As an entrepreneur, your number one priority should be to strengthen your business' ability to withstand future unfavorable economic events. That's to say, you have an edict to maintain your business as an "Ongoing Concern." This premise should be the basis of every entrepreneurial endeavor.
Don't Put All of Your Eggs in One Basket!
In business, as in life, it is easy to fall into old habits and pick the low hanging fruit. So many young entrepreneurs fall into the practice of allowing one customer to account for over 80% of their revenue. In many cases, this is their first customer.
If you have a customer that accounts for over 80% of your revenue, you are no longer in charge of your own destiny. In short, you are no longer an independent entrepreneur. Instead, you've allowed yourself, and your company, to become nothing more than a contract employee of your largest customer.
While stating that you're simply a contract employee may seem harsh, the fact is, few businesses can survive, for even a short period of time, after losing 80% of their revenue overnight. And remember, customers always have the option of moving their business to a new vendor.
Losing a customer can result from something as simple as a personnel change. The vast majority of sales are based on personal relationships that have developed over time. In many instances, a new manager will opt to buy products and services from a list of trusted vendors that he developed while with his previous employer. So, your best old customer, with a new purchasing manager, could stop buying from your company overnight!
The Four Rules
1. Never stop marketing! Even though your business might be at full capacity, keep marketing. You never know when a longtime customer will stop buying from you.
2. As a rule of thumb, I encourage my clients spread their customer base out and try to keep revenue concentrations below 25%. This is more of a guideline than a rule.

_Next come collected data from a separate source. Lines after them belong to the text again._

First-principles data

- hexagonal Ba-Ga-Sn compound BaGa2Sn3 [P6/mmm]: WC (remark: doubtful: it includes the strain energy of another functional's geometry) formation energy per atom -0.27 eV per atom
- orthorhombic perovskite barium plumbate: GW (G0W0@r²SCAN) (remark: doubtful) calculated band gap E_g 0.78 eV
- monoclinic SrGeAs2O8 [C2/m], lattice fixed to that of SrGeP2O8: CAM-B3LYP calculated min. direct gap 8.653 eV
- monoclinic CaPtAs2O8 [C2/m], under biaxial strain of +1% in the (001) plane: PBEsol (remark: without LO-TO splitting) highest Γ-point phonon frequency 914 cm^-1
- orthorhombic Mo3Al2GaSb3 (molybdenum aluminum gallium antimonide) [Fmm2]: r²SCAN ρ 8.382 g/cm^3, mean nearest-neighbour distance 2.770 angstrom, a 4.887 angstrom, b 14.66 angstrom, unit-cell parameter c 8.589 angstrom, average nearest-neighbor distance around Al (CN = 10) 2.841 angstrom
- trigonal NaMgAgF6 (sodium magnesium silver fluoride) [P312]: PBEsol (remark: doubtful: the cells may be in different spin or electronic states, so their differences needn't come from the stated change) lowest zone-center optical phonon frequency (negative if imaginary) -71.83 cm^-1
- cubic Zr-Au-Cu compound ZrAuCu4 [F-43m], under biaxial strain of -0.8% in the (111) plane: PBEsol (remark: without LO-TO splitting) highest Γ-point phonon frequency 345 cm^-1
- tetragonal Sc-Pd-Cu compound Sc3Pd2Cu [P4/mmm]: SG4 incompressibility 113 GPa
- cubic Cr-Fe-Pd compound CrFe4Pd [F-43m]: HSEsol calculated band gap E_g 0.00 eV
- orthorhombic Pb6S2TeSe3 [Amm2]: optB86b-vdW (remark: doubtful: the cell and its end members may not have kept one structure) energy relative to the composition-weighted average of Pb3SSe2 and Pb3STe2 in their I4/mmm forms 13.45 meV per atom
- rhombohedral Al4PAsSb2 [R3m]: PBEsol V/N 25.2 Å3/atom
- monoclinic Al8P5Sb3 [Pm], under biaxial strain of +2.25% in the (010) plane: PBEsol energy relative to the unstrained structure 10.35 meV per atom, average of the two in-plane principal stresses (tension taken as positive) 3.119 GPa
- Be2STe [I-42d]: mBJ reciprocal of the direction-averaged inverse hole effective mass 0.674 m_e
- monoclinic TaNb3B4 (tantalum niobium boride) [Cm]: r²SCAN a 6.586 angstrom, b 6.327 angstrom, unit-cell parameter c 4.665 angstrom, ρ 9.183 g/cm^3, mean nearest-neighbour distance 2.144 angstrom, angle between the a and c axes of the conventional cell 110.7 deg
- tetragonal Mg2Hg2SeTe3 [P-4m2]: PET-OMat-S (machine-learned potential) formation energy per atom -0.52 eV per atom
- CaZnTa2N2O4 [I-42m]: r²SCAN+D3(BJ) electron band mass 0.52 m_e
- RuRh2Pt [I4/mmm]: HSE06 (remark: doubtful: it includes the strain energy of another functional's geometry) formation energy per atom 0.01 eV per atom
- tetragonal LiBiOSe [P4/nmm], under biaxial strain of -1.5% in the (001) plane: PBEsol total (electronic + ionic) dielectric constant 44.2
- tetragonal Hf-Rh-Ni-Zn compound HfRhNiZn [I-4m2]: PBEsol (remark: without LO-TO splitting) highest Γ-point phonon frequency 200 cm^-1
- tetragonal V-Mo-Rh compound V3Mo2Rh [P4/mmm]: PET-OMAD-S (machine-learned potential) isotropic shear modulus μ (Hill approximation) 64.67 GPa, Hill-averaged Young's modulus 176.8 GPa, elastic stiffness c11 322.3 GPa, elastic stiffness c12 190.8 GPa, elastic stiffness c13 148.9 GPa, elastic stiffness c33 368.9 GPa
- AlPbO3 [P-31m]: PBE0-1/3+SOC V/N 14.4 Å3/atom
- InGa2Al3As4Sb2 [Cm], +3% uniaxial strain along [100]: r²SCAN V/N 26.2 Å3/atom
- tetragonal MgHg3S4 (magnesium mercury sulfide) [I-42m]: PET-OMat-S+D3(BJ) (machine-learned potential) incompressibility 57 GPa
- Ga5NAs4 [I-4m2]: GW (G0W0@r²SCAN) calculated min. direct gap 0.815 eV
- Ca2AlGa3Te8 [Pm]: PBEsol reciprocal of the direction-averaged inverse hole effective mass 0.414 m_e, isotropic shear modulus μ (Hill approximation) 17.29 GPa, Hill-averaged Young's modulus 43.47 GPa, maximum zone-centre vibrational frequency of the computational cell 321.9 cm^-1, energy relative to the composition-weighted average of CaAl2Te4 and CaGa2Te4 in their Cccm forms 0.396 meV per atom, Poisson's ratio (Hill) 0.257
- RbNa2TaSe4 [I-42m]: LC-ωPBE+SOC calculated band gap E_g 7.58 eV
- cubic NiCuTe (nickel copper telluride) [F-43m], under biaxial strain of -2% in the (001) plane: r²SCAN calculated band gap E_g 0.00 eV
- tetragonal TiVGe (titanium vanadium germanide) [I4/mmm], +0.5% [100] uniaxial strain: MACE-MPA-0 (machine-learned potential) lowest zone-center optical phonon frequency (negative if imaginary) 127.2 cm^-1
- rhombohedral CaMnF6 (calcium manganese fluoride) [R-3], under biaxial strain of +1% in the (0001) plane: PBEsol maximum atom-resolved spin moment 2.477 μ_B, energy relative to the unstrained structure 0.095 meV per atom, average of the two in-plane principal stresses (tension taken as positive) 0.119 GPa
- monoclinic tungstic oxide [P2_1/c], +2% [010] uniaxial strain: PBEsol (remark: doubtful: the cells may differ in a second way, such as a distortion that only some of them made, so their differences needn't come from the stated change) energy relative to the unstrained structure 1.627 meV per atom, uniaxial stress (+ tensile, − compressive) 1.434 GPa
- orthorhombic Zr-Au-Ag-Zn compound ZrAuAgZn [Imm2]: optPBE-vdW N(E) within ~0.4 eV of E_F 0.440 states/eV per atom
- tetragonal RbKCa2P2 (rubidium potassium calcium phosphide) [P4mm]: PBEsol θ_D from elastic constants 232.0 K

3. Try to develop pool of small but high margin customers. Should a big customer go elsewhere, these are the customers that are going to keep your business "in business."
4. Try to develop personal relationships with all of your customers. A good personal relationship with your customer can provide vital information on planned personnel changes and/or provide intelligence on your competitor's activities. Never underestimate the value of socializing or entertaining your customers.